There was no evidence that cycling on a bicycle sharing scheme was more dangerous than own bicycle cycling; indeed, if anything there was a trend in the opposite direction, further boosting the benefits of the scheme to date. However because the London Cycle Hire scheme hasn't been operating long enough to get a very precise estimate of the true injury rates on the scheme, the researchers also repeated their analyses using background injury rates for cycling in the hire zone (i.e. injury rates for all cycling, not specifically for cycle hire cycling).
When using these background injury rates, the researchers found that the ratio of benefits to harms of cycling in central London vary markedly by age and sex.

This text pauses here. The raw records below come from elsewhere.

At the ML-DFT (r2SCAN) level, monoclinic La4 Ni1 Rh1 (P21/m) shows a formation energy from the elements of -0.36 eV/atom.

At the ML-DFT (r2SCAN) level, glassy H59Si16Sc11N14 (ρ = 2.296 g/cm³) (remark: a learned potential made the glass) shows a DC dielectric constant of 10.7.

At the ML-r2SCAN+rVV10 level, Te and Be on each other's sites in BeTe (P63mc) (charge: 0) shows a swap energy ΔE_swap for two nearby atoms of 7.44 eV.

According to ML-r2SCAN+rVV10, the orthorhombic AlInN2 (110) [wurtzite (10-10)]/orthorhombic yttrium fluoride (101) interface (remark: this method failed a lab check) has a work of separation W_sep of 1.16 J/m².

According to ML-r2SCAN+rVV10, the interface between titanium nitride (001) and YLF (101) (scheelite type) (remark: this method failed a lab check) has a work of separation W_sep of 0.71 J/m².

At the ML-r2SCAN+rVV10 with HSE06 band edges level, 1L zirconium nitride chloride supported on zirconium silicon telluride (remark: this method failed a lab check) shows an n-type barrier height of 0.34 eV.

According to ML-DD-RSH-CAM, the point defect P(Sn) in cubic Ba1 O3 Sn1 (Pm-3m) (remark: further charges may be stable) has an E(+/0) - E_VBM of 3.64 eV.

At the ML model of a dielectric-dependent hybrid + spin-orbit coupling level, the barium stannate/YGa0.25Lu0.75O3 heterojunction, strained to GdScO3 (001) (remark: this method failed a lab check) shows a conduction-band offset (second layer minus the first layer) of 3.50 eV.

According to ML-DD-RSH-CAM, Sn on In's site in LiInO2 (R-3m) (remark: further charges may be stable) has an E(+/0) - E_VBM of 5.09 eV.

At the ML-r2SCAN+U level, the (010) surface of Rb2Co3F8 (C2/m) (from the bulk band edges) shows an ionization energy of 5.33 eV.

According to ML-hybrid DFT (HSE06), the point defect Ce(Sc) in trigonal Al1 S6 Sc1 Te1 (P-31c) (remark: further charges may be stable) has an E(+/0) - E_VBM of 0.69 eV.

According to ML-DFT (r2SCAN), the (110) surface of KCuO2 (Cmcm) has a specific surface energy of 0.24 J/m².

According to ML-r2SCAN with HSE06 band edges, the point defect P(In) in orthorhombic ordered In0.2Al0.8P (Imm2) (at the allowed chemical potentials that minimize its formation energy) (remark: further charges may be stable) has a formation energy for EF in the middle of the band gap of 1.61 eV.

According to ML-DFT (r2SCAN), the (11-20) surface of ScIr2Zn (P63/mmc) has a specific surface energy of 1.78 J/m².

At the ML-r2SCAN+rVV10 level, Bi2CdTe4 (R-3m) (remark: without LO-TO splitting) shows a top zone-centre optical mode of 145 cm^-1.

According to ML-r2SCAN+rVV10, Fd-3m PrMg2(110) on Pbcm TlF(001) (remark: this method failed a lab check) has a work of separation W_sep of 1.27 J/m².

At older ages (45-59 years), the benefits of cycling were much larger than the harms. But in the youngest age group (15-29 years), the medium term benefits and harms of cycling in central London were both comparatively small and potentially negative.

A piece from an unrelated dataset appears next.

crystal	symmetry	case	theory	remark	result
Cu3Au(111) on Sc2O3(110) (bixbyite structure)	-	-	ML-r2SCAN+rVV10	this method failed a lab check	separation work 1.0 J m-2
Nb3N5	Cmcm	N interstitial	ML-DD-RSH-CAM	further charges may be stable	transition level ε(+1/0) measured from the VBM 1.4 eV
CdAlSbS	Pmn2_1	-	ML-r2SCAN+rVV10	-	predicted band gap 1.1 eV
Nb4PtGa	P4/mcc	(310) surface	ML-r²SCAN	-	work function Φ 4.2 eV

When the researchers analysed the results by sex, they found smaller benefits among women, largely reflecting higher background fatal injury rates for female cyclists in central London. The authors stress that these results by age and sex relate to cycling in general in central London, not specifically to cycling on the hire bikes.
"Our findings indicate that benefits of cycling in central London could be substantially increased both by increasing the share of trips made by older users and by reducing the risks of injury," say the authors.
They point to the Netherlands, where a comprehensive and well maintained system of cycle tracks, physically protected from fast motor traffic, "have helped to make cycling widespread at all ages and reduce the risks of injury."
Providing similar quality infrastructure in London "might help realise the substantial potential health benefits that cycling could offer at population level," they conclude.